▸ **PROBLEM REQUIREMENTS**
With the line containing "14. ordered Sb2S1.5Se1.5" as the starting point, output every line of the data below through its final line, character for character.

─── INFORMATION

Computed values

1. CuNiTe2 (No. 164): PET-OMat-S (machine-learned potential) (remark: without LO-TO splitting) maximum zone-center phonon frequency (no LO-TO splitting) 170 1/cm
2. ordered MoS1.5Se0.5 (No. 11): HSE06@PBE theoretical bandgap energy 1.29 eV; vs experimental value: MoS1.5Se0.5 (alloy, P63/mmc): optical gap = 1.79 eV (1 layer, photoluminescence)
3. IrWO5 (Pm): GGA-PBEsol theoretical bandgap energy 0.00 eV
4. GeO6Si2 (No. 5), neutral interstitial F, 36-atom cell, from the pure elements: GGA-PBE formation enthalpy 0.51 eV
5. SnZr3 (No. 225), neutral Sn vacancy, 32-atom cell, Zr-rich: r2SCAN+SOC (remark: doubtful: it includes the strain energy of another functional's geometry) formation enthalpy 2.75 eV
6. ordered Sb2Se1.5Te1.5 (No. 12), (010) face, 8.3 Å film: HSE theoretical smallest valence-to-conduction band gap at the same k-point 1.506 eV
7. Li3Cd (Fm-3m), (110) surface, 7.0 Å film: GGA-PBEsol mean density of states in a window of roughly ±0.2 eV centred on E_F 0.585 states/eV per atom
8. Al2LaO6Y (No. 155), neutral Y on the La site, 40-atom cell: HSEsol theoretical widest gap in the density of states around E_F 6.302 eV, theoretical energy of the lowest unoccupied state relative to the highest occupied state 6.302 eV
9. ordered Al0.5Ga0.5N (No. 26): GGA-PBEsol ρ_calc 4.745 g/cc, average nearest-neighbor distance ⟨d_NN⟩ 1.905 angstrom, mean separation ⟨d⟩ between gallium and its 4 closest neighbors 1.949 angstrom, mean separation ⟨d⟩ between aluminum and its 4 closest neighbors 1.894 angstrom
10. GeO6SiSn (No. 1): vdW-DF electron band mass 0.49 m_e
11. Al4N3P (No. 215): GGA-PBE speed of sound (shear waves, polycrystal) 5.439 km/s, Debye temperature from elastic constants 767.4 K
12. gallium monophosphide: PBEsol+D3 atomic volume 20.1 Å³/atom; vs experimental value: volume = 20.24 Å³/atom (diffraction)
13. GaAlB3N5 (R3m): PET-OMat-S (machine-learned potential) C44 146.8 GPa
14. ordered Sb2S1.5Se1.5 (No. 11): HSE06@PBE theoretical bandgap energy 1.32 eV; vs experimental value: Sb2S1.5Se1.5 (alloy, Pnma): band gap = 1.33 eV (nanostructure, optical absorption)
15. YN (P63/mmc), neutral Y vacancy, 48-atom cell: GGA-PBEsol (remark: doubtful: the moment doesn't fit the electron count, so bands are partly filled on this k-mesh) net spin magnetization integrated over the cell 1.426 Bohr magnetons, highest spin moment of any atom 0.073 Bohr magnetons
16. copper indium selenide (No. 31): PET-MAD-S 1.6 (machine-learned potential) atomic volume 24.6 Å³/atom; vs experimental value: CuInSe2 (I-42d): volume = 24.24 Å³/atom (diffraction)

──────

▸ **RESULT FOR THIS TASK**
14. ordered Sb2S1.5Se1.5 (No. 11): HSE06@PBE theoretical bandgap energy 1.32 eV; vs experimental value: Sb2S1.5Se1.5 (alloy, Pnma): band gap = 1.33 eV (nanostructure, optical absorption)
15. YN (P63/mmc), neutral Y vacancy, 48-atom cell: GGA-PBEsol (remark: doubtful: the moment doesn't fit the electron count, so bands are partly filled on this k-mesh) net spin magnetization integrated over the cell 1.426 Bohr magnetons, highest spin moment of any atom 0.073 Bohr magnetons
16. copper indium selenide (No. 31): PET-MAD-S 1.6 (machine-learned potential) atomic volume 24.6 Å³/atom; vs experimental value: CuInSe2 (I-42d): volume = 24.24 Å³/atom (diffraction)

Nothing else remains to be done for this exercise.